In reality, it’s impossible to know exactly how a trading plan will do once it is executed. Any trading plan is based on assumptions about market action at a particular point in time, and market participants may not act according to those assumptions. There’s a good chance that your trading plan may be foiled by adverse events or a change in market conditions that you could not possibly have anticipated or controlled. It’s useful to always keep this fact in mind. No matter how hard you try, no plan is foolproof. To survive, you must face the possibility that the market conditions at a given moment are just not conducive to your trading plan.

The fact that you can’t account for every possible set of circumstances that may thwart your efforts can be disheartening. But you needn’t focus on it too much. All you have to do is work around the issue. Be aware that no plan is foolproof and that you must take precautions to protect your interests. The best precautions are to have a clearly defined trading plan and to manage your risk. Just because you can’t actually conquer all possible adverse conditions doesn’t mean that you shouldn’t try. It’s vital that you try to consider all possible events that may ruin your trading plan.

It’s also essential to have clearly defined entry and exit strategies. Don’t leave any aspect of your plan unspecified. For example, if you identify beforehand what signals indicate that market conditions have gone awry and that you should exit, you will be able to survive the trade relatively unscathed. Of course, that’s only if you manage your risk. Since you can’t account for times when market conditions are skewed, you must limit the amount of capital you risk on a single trade. Doing so will allow you to survive the chaotic unpredictability of the markets.

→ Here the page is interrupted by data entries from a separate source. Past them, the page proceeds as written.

Relaxed structures: Ta2Co3Au2

One point defect at a time was put into Ta2Co3Au2: Au vacancy; Co interstitial. The perfect cell has 28 atoms. Its lattice was held, and the atoms relaxed.

A neutral Au vacancy in Ta2Co3Au2 (R-3m), 28-atom cell, spin-polarized, relaxed in r2SCAN (doubtful):
{"group": "R3m", "cell": {"a": 8.45, "c": 20.075}, "sites": [["Au", "3a", 0, 0, 0.6297], ["Au", "9b", 0.1682, 0.3364, 0.7026], ["Au", "9b", 0.1764, 0.3528, 0.9667], ["Co", "3a", 0, 0, 0.2359], ["Co", "3a", 0, 0, 0.4954], ["Co", "3a", 0, 0, 0.7637], ["Co", "9b", 0.0009, 0.5004, 0.5009], ["Co", "9b", 0.1677, 0.3354, 0.0951], ["Co", "9b", 0.1679, 0.3357, 0.5732], ["Ta", "3a", 0, 0, 0.1157], ["Ta", "3a", 0, 0, 0.8848], ["Ta", "9b", 0.0017, 0.5008, 0.1139], ["Ta", "9b", 0.168, 0.3359, 0.216]]}

A neutral Au vacancy in Ta2Co3Au2 (R-3m), 28-atom cell, spin-polarized, relaxed in PBEsol:
{"group": "R3m", "cell": {"a": 8.418, "c": 19.909}, "sites": [["Au", "3a", 0, 0, 0.6299], ["Au", "9b", 0.1676, 0.3351, 0.7027], ["Au", "9b", 0.1763, 0.3526, 0.9666], ["Co", "3a", 0, 0, 0.2337], ["Co", "3a", 0, 0, 0.4959], ["Co", "3a", 0, 0, 0.7661], ["Co", "9b", 0.0028, 0.5014, 0.5011], ["Co", "9b", 0.1673, 0.3346, 0.0964], ["Co", "9b", 0.1679, 0.3357, 0.5695], ["Ta", "3a", 0, 0, 0.1152], ["Ta", "3a", 0, 0, 0.8887], ["Ta", "9b", 0.0028, 0.5014, 0.1129], ["Ta", "9b", 0.1681, 0.3361, 0.2178]]}

A neutral Co interstitial in Ta2Co3Au2 (R-3m), 28-atom cell, spin-polarized, relaxed in r2SCAN:
{"group": "R-3m", "cell": {"a": 8.45, "c": 20.075}, "sites": [["Au", "6c", 0, 0, 0.1287], ["Au", "18h", 0.0081, 0.5041, 0.8701], ["Co", "3a", 0, 0, 0], ["Co", "3b", 0, 0, 0.5], ["Co", "6c", 0, 0, 0.2609], ["Co", "9e", 0, 0.5, 0], ["Co", "18h", 0.0051, 0.5026, 0.2621], ["Ta", "6c", 0, 0, 0.3778], ["Ta", "18h", 0.0015, 0.5008, 0.6148]]}

A neutral Co interstitial in Ta2Co3Au2 (R-3m), 28-atom cell, spin-polarized, relaxed in PBEsol (doubtful):
{"group": "R-3m", "cell": {"a": 8.418, "c": 19.909}, "sites": [["Au", "6c", 0, 0, 0.1291], ["Au", "18h", 0.0079, 0.5039, 0.8701], ["Co", "3a", 0, 0, 0], ["Co", "3b", 0, 0, 0.5], ["Co", "6c", 0, 0, 0.2614], ["Co", "9e", 0, 0.5, 0], ["Co", "18h", 0.0025, 0.5013, 0.2637], ["Ta", "6c", 0, 0, 0.3791], ["Ta", "18h", 0.0018, 0.5009, 0.6138]]}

As much as we want to fully control our destiny, it’s often impossible. Accepting what we can and cannot control is the best we can do. We can’t control the market. We have to go where the market takes us. What we can do, however, is take the necessary precautions to protect ourselves when market action goes against our plans. That means careful planning and managing risk. By taking precautions, you can preserve capital, benefit from those times when market conditions move in your favour, and achieve consistent profitability.